It looked as if it was made out of a shoe-horn, a metal pipe, and a coathanger. It was the simplest possible machine capable of firing repeating rounds.
the most basic model, the Mark III, could be produced from five man-hours work. Some of the cheapest versions were made from only 47 different parts. It was distinctive for its bare appearance (just a pipe with a metal loop for a stock), and its horizontal magazine.
The Sten was not designed by an accountant, manager, MBA or anyone on the leadership track at a large corporation. It was designed by two guys whose job it was to build stuff.
Now it wasn't an ideal weapon - it misfired, it jammed, it roasted eggs, it sometimes fired off an entire cartridge at once - but this was wartime, and Occupational Health and Safety wasn't a big thing back then. England had no machine guns and no stuff with which to make them.

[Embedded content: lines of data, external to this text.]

r2SCAN+rVV10 predicts that orthorhombic FrTl4Cl5 (Immm, No. 71) has a Bader partial charge averaged over Fr sites of 0.86 e, a Bader partial charge averaged over Tl sites of 0.73 e and a Bader partial charge averaged over Cl sites of -0.76 e.
r2SCAN+U+rVV10 gives Cs3InV2Cl9 (C2/m) a Bader partial charge averaged over Cs sites of 0.88 e, a Bader partial charge averaged over In sites of 0.87 e, a Bader partial charge averaged over V sites of 1.62 e and a Bader partial charge averaged over Cl sites of -0.75 e.
r2SCAN predicts that orthorhombic V3MoRu2 (Cmmm, No. 65) has a Bader partial charge averaged over V sites of 0.97 e, a Bader partial charge averaged over Mo sites of -0.50 e and a Bader partial charge averaged over Ru sites of -1.21 e.
r2SCAN+rVV10 predicts that α-oxalic acid (C2H2O4) has a Bader partial charge averaged over C sites of 1.78 e, a Bader partial charge averaged over H sites of 0.67 e and a Bader partial charge averaged over O sites of -1.22 e.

Task: estimate the ωB97M-V//ωB97X-D3(BJ) result for dissociative electron capture by gaseous Ge(O)H to give GeH + O⁻ (remark: not checked against measurements).
Answer: thermodynamic threshold (T = 0 K) 2.95 eV

Task: estimate the ωB97M-V//ωB97X-D3(BJ) result for the gas-phase dissociative ionization e⁻ + CH2=CMeCOOMe → CH3C(CH2)C(O)OCH2⁺ + H + 2 e⁻ (parent molecule: methyl methacrylate).
Answer: thermodynamic threshold (T = 0 K) 11.20 eV

Task: estimate the CCSD(T)//ωB97X-D3(BJ) result for the gas-phase dissociative electron attachment e⁻ + GaMeBr → GaBr⁻ + CH3 (remark: not checked against measurements).
Answer: thermodynamic threshold (T = 0 K) 0.52 eV

Q: What does B2GP-PLYP-D3(BJ)//ωB97X-D3(BJ) give for the gas-phase dissociative ionization e⁻ + GaMe2(dmae) → GaMe2⁺ + dmae + 2 e⁻ (dmae: 2-dimethylaminoethoxo) (remark: not checked against measurements)?
A: The thermodynamic threshold (T = 0 K) is 10.80 eV.

Q: What does CCSD(T)//ωB97X-D3(BJ) give for the gas-phase ion-pair formation e⁻ + StBu → tBu⁺ + S⁻ + e⁻ (parent molecule: tert-butanethiyl radical) (remark: not checked against measurements)?
A: The thermodynamic threshold (T = 0 K) is 7.72 eV.

Task: estimate the PBE0-D3(BJ)//ωB97X-D3(BJ) result for dissociative electron capture by gaseous RuH2Cl2 to give RuHCl2 + H⁻ (remark: not checked against measurements).
Answer: thermodynamic threshold (T = 0 K) 1.76 eV

Task: estimate the r²SCAN-D4//ωB97X-D3(BJ) result for the gas-phase electron-impact dissociative ionization GaH(AsH3) + e⁻ → AsH3⁺ + GaH + 2e⁻ (remark: not checked against measurements).
Answer: thermodynamic threshold (T = 0 K) 9.96 eV

Q: What does B2GP-PLYP-D3(BJ)//ωB97X-D3(BJ) give for the ion-pair process e⁻ + MnI(CO)2 → [MnI(CO)]⁻ + [CO]⁺ + e⁻ (gas phase) (remark: not checked against measurements; spin-contaminated)?
A: The thermodynamic threshold (T = 0 K) is 13.58 eV.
Simulation summary

r2SCAN+rVV10 run on short-circuited capacitor of tetragonal P4mm PbTiO3(001) with VN(001) electrodes, 17 cation planes thick, ending in PbO, rock-salt VN strained to fit the film, abrupt single-domain model (remark: not checked against measurements; the electrode is strained by up to 5.3%; carriers spilled into the film in r2SCAN+rVV10, so barriers and fields reflect a pinned band edge, not the interface) finished: fraction of the bulk out-of-plane polarization retained at the center of the film = 102 %
PBE0-D3(BJ)//ωB97X-D3(BJ) run on reactant complex of the gas-phase oxygen transfer MoOCl3 + CO → MoCl3 + CO2, S = 1/2 (remark: not checked against measurements) finished: ΔH(298 K) relative to separated reactants = -52.4 kJ/mol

So Shepherd & Turpin got asked "make us the cheapest simplest possible machine gun that will kill people. Or else we all die at the hands of the Nazis." They slapped something together based on that specific scope of work.
A fucking accountant or MBA wouldn't know where to start. They would have held fucking focus groups.
Remember this next time someone yaps about cost control in the miners: it's not the stuffed suits or the pencil-pushers who know how to get a job done cheap. If you want someone to strip down a project to its bare essentials, and quite possibly save yourself 20-80% in costs, you go to the engineering and construction staff.
The guy with the shovel knows how to dig a fucking hole.
PS in case you think I'm being an Anglophile, the whole Sten bit could just as easily have been written about Stalin's Katyusha rocket launchers - which were basically Studebaker pick-up trucks with rockets on them.